I really, really wanted to like this book. From the moment I heard about it, I felt it must have been written for me. Take this blurb from the jacket:
Because deep down you believe in an alternative approach, where kids learn to do things for themselves, where it’s perfectly all right to do less, have less, spend less.
It sounded perfect to me! And I still find myself reading the back cover and thinking that maybe if I read it again, I’d like it better.
First, the good stuff:
- It’s a quick read. A couple of hours tops. It was a great break from the 600+ page book I’m plowing through at the moment.
- I love her overall premise: that parents generally have pretty good instincts and don’t need all the “perfect parenting” messages out there.
- Her memories of growing up on a ranch in Wyoming and her parents’ (particularly her mother’s) parenting style were very interesting and sometimes touching.
The author takes on toys (as in too many), scrapbooking (she worries about kids with inflated egos), safety (kids are too protected), formal education (she favors kids thinking for themselves), large houses (small spaces and communal “stuff” promotes sharing and problem-solving), natural consequences (g00d), getting mad (okay sometimes), and villages (as in it takes one).
I happen to agree with her stance on many of these subjects; I think it’s the tone of the book I objected to. I didn’t find it light or humorous (as I was hoping it would be, based on the title). Instead I found it kind of shrill and judgemental.
And condescending. She uses some real-life friends and acquaintances as examples in the book. Like the friends who brought on a joint vacation a duffle bag of toys so heavy that it took both dads to carry it. (The author’s daughter was content with an empty paper towel roll.) Or the friend who asked her to write a recommendation for her son’s preschool application. (“He’s never thrown up on me,” was how it began.)

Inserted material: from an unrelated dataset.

Approximate values: calculated results with some random noise added.

The approximate DFT-HSE06 data give the E_CBM - E(+/-) for a Be–N defect pair (Be_Ga–N_O) in monoclinic gallia (remark: Be_Ga–N_O(+1) is lower with its parts further apart) as about 2.32 eV.
For the E_CBM - E(2+/+) for Pd on Si's site in diamond cubic Si (Fd-3m), the approximate DFT-HSE06 value is 0.66 eV.
In this work, the E_CBM - E(0/-) for B on C's site next to Ge on C's site in C (Fd-3m) at the approximate DFT-HSE06 level is 3.7 eV.
When an Al–H defect pair (Al_Hf–H_i) in monoclinic hafnium dioxide (P21/c) is treated with approximate DFT-HSE06, the E_CBM - E(+/0) is about 5.4 eV.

There may be some insight into her thinking in the chapter on scrapbooking. As the author wonders if her description of a scrapbooking party she attended sounds sarcastic, she admits it’s because she felt inferior and “way out of my league with this crowd.” That’s a really honest assessment and I wonder if her defensiveness doesn’t color the whole book. Maybe she’s not as comfortable with her own style as she could be.
Intellectually I’d give this book an “A” for the ideas she puts forth and her ability to hold my interest. But I didn’t like the feeling she left me with and life’s too short for that.